(Kitco News) - Current market conditions and gold prices suggest the metal is about to breakout, says one former Bear Stearns analyst.
“[I]t looks to me like it could now get really exciting for gold bulls,” Jesse Felder, publisher of the Felder Report investment newsletter, said in a report released Thursday.
“On the weekly chart there is now a clear head and shoulders bottom pattern in play. A break above the neckline would confirm the pattern and project an eventual target near $1,650.”
Gold prices have moved higher Thursday as stock markets continued to correct. The Dow Jones Industrial Average has fallen nearly 9% so far in February, plunging some 1032 points Thursday.
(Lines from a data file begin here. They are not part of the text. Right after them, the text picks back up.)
First-principles data

Be-substituted wurtzite Zn0.67Mg0.33O (16.7% cation-site substitution), zero stress, single Zn24Mg16Be8O48 SQS, homogeneous polarization switching via the nonpolar h-BN-like phase; DFT (r2SCAN) (remark: not checked against measurements); transition-state energy for polarization switching, relative to the initial polar state: 104.3 meV per formula unit; total energy change on polarization reversal with the dopant configuration frozen: -0.5 meV per formula unit; half of the polarisation reversal 2P_s along the c-axis: 86.2 μC/cm2
Sc-substituted wurtzite AlN (8.33% cation-site substitution), (0001) film, -1% biaxial strain, one Al44Sc4N48 SQS, lowest-barrier unconstrained switching path found, 48 f.u.; r2SCAN+rVV10 (remark: not checked against measurements); transition-state energy for polarization switching, relative to the initial polar state: 85.9 meV per formula unit
polar o-ZrO2 with 3.12% of the cations replaced by Sr and 1.56% of the O sites left vacant as compensation, (001) thin film, in-plane biaxial strain +1%, one Zr31SrO63 quasirandom supercell, homogeneous ferroelectric switching along the Pbcm path in which O²⁻ penetrates the cation planes; HSE06 on r2SCAN+rVV10 geometries (remark: not checked against measurements); transition-state energy for polarization switching, relative to the initial polar state: 167.2 meV per formula unit
Si-alloyed polar Pca2₁ ZrO2 with Si on 3.12% of cation sites, 0 GPa, one Zr31SiO64 quasirandom supercell, lowest of the unconstrained ferroelectric switching paths found, 32 formula units; DFT (r2SCAN) (remark: not checked against measurements; the path passes a structure below both polar states); transition-state energy for polarization switching, relative to the initial polar state: 1.4 meV per formula unit
polar orthorhombic (Pca21) HfO2 with Lu on 6.25% of the cation sites and Ta on 6.25% of the cation sites, stress-free, one quasi-random Hf28Lu2Ta2O64 cell, uniform polarization reversal with oxygen crossing the cation planes, through Pbcm; r2SCAN+rVV10 (remark: not checked against measurements); transition-state energy for polarization switching, relative to the initial polar state: 162.9 meV per formula unit; total energy change on polarization reversal with the dopant configuration frozen: 0.2 meV per formula unit; half of the polarisation reversal 2P_s along the c-axis: 68.0 μC/cm2
noncentrosymmetric orthorhombic Pca2₁ polymorph of Hf0.5Zr0.5O2, (001) thin film, in-plane biaxial strain +2%, one Hf16Zr16O64 quasirandom supercell, homogeneous ferroelectric switching along the Pbcm path in which O²⁻ penetrates the cation planes; DFT (LDA) (remark: not checked against measurements); transition-state energy for polarization switching, relative to the initial polar state: 142.1 meV per formula unit; half of the polarisation reversal 2P_s along the c-axis: 68.1 μC/cm2
B-substituted wurtzite GaN (4.17% cation-site substitution), biaxially strained (-1%) (0001) film, single Ga46B2N48 SQS, coherent polarization reversal through the layered hexagonal phase; DFT (LDA) (remark: not checked against measurements); transition-state energy for polarization switching, relative to the initial polar state: 593.2 meV per formula unit; total energy change on polarization reversal with the dopant configuration frozen: 0.0 meV per formula unit
polar o-Hf0.5Zr0.5O2 with 6.25% of the cations replaced by Yb and 1.56% of the O sites left vacant as compensation, all stresses relaxed to zero, one SQS model Hf15Zr15Yb2O63, homogeneous (not domain-wall) switching with polar and spacer layers swapped; HSE06 on r2SCAN+rVV10 geometries (remark: not checked against measurements); transition-state energy for polarization switching, relative to the initial polar state: 47.3 meV per formula unit
Ce-alloyed polar Pca2₁ HfO2 with Ce on 6.25% of cation sites, (001) thin film, in-plane biaxial strain +2%, one Hf30Ce2O64 quasirandom supercell, homogeneous ferroelectric switching along the Pbcm path in which O²⁻ penetrates the cation planes; DFT (r2SCAN) (remark: not checked against measurements); transition-state energy for polarization switching, relative to the initial polar state: 188.8 meV per formula unit; total energy change on polarization reversal with the dopant configuration frozen: -0.1 meV per formula unit; half of the polarisation reversal 2P_s along the c-axis: 74.3 μC/cm2
polar orthorhombic (Pca21) ZrO2 with Y on 6.25% of the cation sites, Si on 3.12% of the cation sites and compensating vacancies on 1.56% of the O sites, stress-free, one quasi-random Zr29Y2SiO63 cell, uniform polarization reversal through the tetragonal structure; DFT (LDA) (remark: not checked against measurements); transition-state energy for polarization switching, relative to the initial polar state: 35.1 meV per formula unit; total energy change on polarization reversal with the dopant configuration frozen: 32.5 meV per formula unit; half of the polarisation reversal 2P_s along the c-axis: 43.7 μC/cm2
orthorhombic Pca2_1 ZrO2:La (6.25% of cation sites) with compensating vacancies on 1.56% and additional uncompensated vacancies on 1.56% of the O sites, all stresses relaxed to zero, one SQS model Zr30La2O62, homogeneous (not domain-wall) switching with polar and spacer layers swapped; r2SCAN+rVV10 (remark: not checked against measurements); transition-state energy for polarization switching, relative to the initial polar state: 44.7 meV per formula unit; total energy change on polarization reversal with the dopant configuration frozen: 32.0 meV per formula unit; half of the polarisation reversal 2P_s along the c-axis: 45.8 μC/cm2
Lu-substituted wurtzite GaN (8.33% cation-site substitution), biaxially strained (-3%) (0001) film, single Ga44Lu4N48 SQS, coherent polarization reversal through the layered hexagonal phase; r2SCAN+rVV10 (remark: not checked against measurements); transition-state energy for polarization switching, relative to the initial polar state: 639.3 meV per formula unit; total energy change on polarization reversal with the dopant configuration frozen: 0.0 meV per formula unit; half of the polarisation reversal 2P_s along the c-axis: 142.0 μC/cm2
polar o-ZrO2 with 6.25% of the cations replaced by Co and 3.12% of the O sites left vacant as compensation, stress-free, single Zr30Co2O62 special quasirandom structure, collective polarization reversal through the Pbcm intermediate with oxygen crossing the cation planes; DFT (PBEsol) (remark: not checked against measurements); transition-state energy for polarization switching, relative to the initial polar state: 118.5 meV per formula unit; total energy change on polarization reversal with the dopant configuration frozen: 0.2 meV per formula unit; half of the polarisation reversal 2P_s along the c-axis: 65.2 μC/cm2
Mg-substituted wurtzite ZnO (66.7% cation-site substitution), biaxially strained (-3%) (0001) film, single Mg32Zn16O48 SQS, coherent polarization reversal through the layered hexagonal phase; HSE06 on r2SCAN+rVV10 geometries (remark: not checked against measurements); transition-state energy for polarization switching, relative to the initial polar state: 265.9 meV per formula unit
Gd–Sc co-doped polar o-phase Hf0.5Zr0.5O2 (Pca2_1) with Gd on 6.25% and Sc on 6.25% of cation sites, compensated by vacancies on 3.12% of O sites, all stresses relaxed to zero, one SQS model Hf14Zr14Gd2Sc2O62, homogeneous (not domain-wall) switching with polar and spacer layers swapped; r2SCAN+rVV10 (remark: not checked against measurements; the polar phase is strongly distorted); transition-state energy for polarization switching, relative to the initial polar state: 38.1 meV per formula unit; total energy change on polarization reversal with the dopant configuration frozen: 35.6 meV per formula unit; half of the polarisation reversal 2P_s along the c-axis: 33.8 μC/cm2
polar o-HfO2 with 9.38% of the cations replaced by Mn and 4.69% of the O sites left vacant as compensation, 0 GPa, one Hf29Mn3O61 quasirandom supercell, lowest of the unconstrained ferroelectric switching paths found, 32 formula units; HSE06 on r2SCAN+rVV10 geometries (remark: not checked against measurements; the polar phase is strongly distorted); transition-state energy for polarization switching, relative to the initial polar state: 54.1 meV per formula unit
orthorhombic Pca2_1 HfO2 doped with Sn on 6.25% of the cation sites, with uncompensated vacancies on 3.12% of the O sites, 0 GPa, one Hf30Sn2O62 quasirandom supercell, spatially uniform +P to −P switching, tetragonal pathway; HSE06 on r2SCAN+rVV10 geometries (remark: not checked against measurements; the tetragonal structure is distorted); transition-state energy for polarization switching, relative to the initial polar state: 72.7 meV per formula unit
Gd-substituted wurtzite GaN (16.7% cation-site substitution), (0001) film, -1% biaxial strain, one Ga40Gd8N48 SQS, lowest-barrier unconstrained switching path found, 48 f.u.; DFT (LDA) (remark: not checked against measurements); transition-state energy for polarization switching, relative to the initial polar state: 98.1 meV per formula unit
Be-substituted wurtzite ZnO (25% cation-site substitution), 0 GPa, one Zn36Be12O48 quasirandom supercell, lowest of the unconstrained ferroelectric switching paths found, 48 formula units; DFT (r2SCAN) (remark: not checked against measurements); transition-state energy for polarization switching, relative to the initial polar state: 46.4 meV per formula unit
polar orthorhombic (Pca21) Hf0.5Zr0.5O2 with In on 12.5% of the cation sites and Nb on 12.5% of the cation sites, stress-free, one quasi-random Hf12Zr12In4Nb4O64 cell, uniform polarization reversal with oxygen crossing the cation planes, through Pbcm; r2SCAN+rVV10 (remark: not checked against measurements); transition-state energy for polarization switching, relative to the initial polar state: 131.4 meV per formula unit; total energy change on polarization reversal with the dopant configuration frozen: 2.4 meV per formula unit; half of the polarisation reversal 2P_s along the c-axis: 67.6 μC/cm2
Ga/Ta co-substituted Pca2₁ Hf0.5Zr0.5O2 (Ga on 12.5% of cation sites, Ta on 12.5% of cation sites), 0 GPa, one Hf12Zr12Ga4Ta4O64 quasirandom supercell, spatially uniform +P to −P switching, tetragonal pathway; DFT (PBEsol) (remark: not checked against measurements; the tetragonal structure is distorted); transition-state energy for polarization switching, relative to the initial polar state: 20.2 meV per formula unit; total energy change on polarization reversal with the dopant configuration frozen: -8.2 meV per formula unit; half of the polarisation reversal 2P_s along the c-axis: 36.8 μC/cm2
oxygen-deficient ferroelectric o-phase HfO2 (Pca2_1), uncompensated, O-site vacancy fraction 1.56%, (111) film at 0% biaxial strain, Hf32O63 cell, uniform polarization reversal with the polar and spacer layers swapping roles; DFT (PBEsol) (remark: not checked against measurements; another path to the same state is lower); transition-state energy for polarization switching, relative to the initial polar state: 92.1 meV per formula unit
polar orthorhombic (Pca21) Hf0.5Zr0.5O2 with Ge on 6.25% of the cation sites, (001) film at -2% biaxial strain, one quasi-random Hf15Zr15Ge2O64 cell, uniform polarization reversal through the tetragonal structure; DFT (LDA) (remark: not checked against measurements); transition-state energy for polarization switching, relative to the initial polar state: 38.7 meV per formula unit; total energy change on polarization reversal with the dopant configuration frozen: 9.5 meV per formula unit; half of the polarisation reversal 2P_s along the c-axis: 55.6 μC/cm2
wurtzite ZnO with Mg on 16.7% of the cation sites, (0001) film at +2% biaxial strain, one quasi-random Zn40Mg8O48 cell, lowest unconstrained path found for polarization reversal in 48 formula units; DFT (LDA) (remark: not checked against measurements); transition-state energy for polarization switching, relative to the initial polar state: 55.3 meV per formula unit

Meanwhile, April Comex gold futures moved up to $1,320.80 an ounce, up 0.47% on the day.
However, Felder is focusing more on gold’s relationship with the S&P 500 Index to make his forecast.
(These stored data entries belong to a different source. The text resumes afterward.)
Calculated properties

Q: What does r²SCAN+rVV10 give for a (0001)-oriented hexagonal niobium disilicide surface (6.6 Å thick)?
A: The work function Φ is 4.15 eV.
In the lab, NbSi2 (P6222) shows a work function of 4.18 eV (298 K).

Q: What does PBEsol give for a (110) film of Sc2FePt (about 11 Å thick)?
A: The work function Φ is 4.00 eV.

Task: estimate the r²SCAN result for the (110) surface of Ti2MoCu (P4/mmm) (8.9 Å film).
Answer: work function Φ 4.46 eV

Task: estimate the HISS result for a (1 0 0)-oriented orthorhombic Nb-Rh compound NbRh5 surface (Cmmm) (5.7 Å thick).
Answer: work function Φ 4.72 eV

Task: estimate the r²SCAN result for a (11-20)-oriented hexagonal ordered Hf0.5Zr0.5N surface (P-6m2) (9.4 Å thick).
Answer: work function Φ 3.89 eV

Task: estimate the r²SCAN+rVV10 result for the (11-20) face of hexagonal YHfCoAs2 (yttrium hafnium cobalt arsenide) (P6_3mc) (8.0 Å thick).
Answer: work function Φ 3.80 eV

Task: estimate the PBEsol result for a (0001)-oriented hexagonal Ba-Au-Bi compound BaAu3Bi3 surface (P6_3/m) (12.0 Å thick).
Answer: work function Φ 3.75 eV

Task: estimate the HISS result for a (1 0 0)-oriented tetragonal Mn-Fe-Sn compound MnFeSn4 surface (I422) (6.5 Å thick) (remark: doubtful).
Answer: work function Φ 4.36 eV

Task: estimate the BEEF-vdW result for a (11-20)-oriented trigonal ZrHfCSb surface (P-3m1) (8.5 Å thick).
Answer: work function Φ 4.15 eV

Task: estimate the r²SCAN+SOC result for a (1 0 0)-oriented orthorhombic Au-Ag-In compound AuAg4In surface (Cmmm) (8.2 Å thick).
Answer: work function Φ 4.38 eV

Task: estimate the optB86b-vdW result for the (101) surface of W3RuIr2 (P4/mmm) (10.7 Å film).
Answer: work function Φ 4.78 eV

Q: What does HSE03 give for the (1 1 0) face of cubic Ra2SrPtO6 (radium strontium platinum oxide) (Fm-3m) (9.1 Å thick)?
A: The work function Φ is 4.94 eV.

Task: estimate the HSE06 result for a (1 0 0)-oriented orthorhombic Fe-Pd-Cu compound FePd3Cu surface (Cmcm) (7.8 Å thick).
Answer: work function Φ 4.69 eV

Task: estimate the LDA result for a (1 0 0)-oriented tetragonal NiYSiN surface (P4/nmm) (9.0 Å thick).
Answer: work function Φ 3.82 eV

Task: estimate the LDA result for a (1 1 0)-oriented tetragonal Sc-Rh-Pd compound Sc4RhPd3 surface (P4/mmm) (4.5 Å thick).
Answer: work function Φ 3.25 eV

Task: estimate the r²SCAN result for a (1 1 0)-oriented cubic Y-Sc-Ag-Cu compound YScAgCu surface (F-43m) (9.7 Å thick).
Answer: work function Φ 3.37 eV

Q: What does r²SCAN give for the (010) surface of SrCa5Zn6 (Cmmm) (7.8 Å film)?
A: The work function Φ is 3.15 eV.

Task: estimate the HSE06 result for the (11-20) surface of YNiAl4Ge2 (R-3m) (8.1 Å film).
Answer: work function Φ 4.21 eV

Q: What does r²SCAN+SOC give for neutral antisite titanium on the tellurium sublattice (Ti_{Te}) (next to 3 Hf) in a sheet of TiHf2Se2Te4 (cell size N_atoms = 27) (remark: doubtful)?
A: The work function Φ is 4.35 eV.

Task: estimate the PBEsol result for the (10-10) face of hexagonal V2ZnN (vanadium zinc nitride) (P6_3/mmc) (7.4 Å thick).
Answer: work function Φ 4.18 eV

Q: What does r²SCAN give for a (100) film of SrSiAs2O8 (about 12 Å thick (on the ordered crystal's own axes), with S for the outermost O)?
A: The work function Φ is 6.97 eV.

Q: What does optB88-vdW give for a (0 1 0)-oriented monoclinic Ti-Ta-Mo compound Ti2TaMo6 surface (C2/m) (19.8 Å thick)?
A: The work function Φ is 4.40 eV.

Q: What does OFR2 give for a (1 0 0)-oriented tetragonal Hf-Zn-Ga compound Hf2Zn2Ga surface (P4/mbm) (12.8 Å thick)?
A: The work function Φ is 3.70 eV.

Q: What does HISS give for a (1 1 0)-oriented tetragonal Ta-Mo compound TaMo2 surface (P4/mmm) (4.5 Å thick)?
A: The work function Φ is 4.60 eV.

“There is a 97% positive correlation between the past six years in the gold/SPX ratio and that earlier 6-year period,” he explained. “In fact, it now looks like the gold/stocks ratio could have some serious catching up to do to the upside.”
According to Felder’s analysis, gold – relative to the broad stock market – is much “cheaper” today than it was back during its low in 2001. “Over the past 35 years or so, gold and the S&P 500 have essentially traded around parity. Should they see some sort of mean reversion now there are $1,300 points to be made up one way or the other,” he noted.
This reversion could mean more upside for gold prices, more so than the “head and shoulders bottom” pattern would suggest, he added.
“Today, there is a good technical case, as well as a fundamental case, for investors to overweight the precious metal.”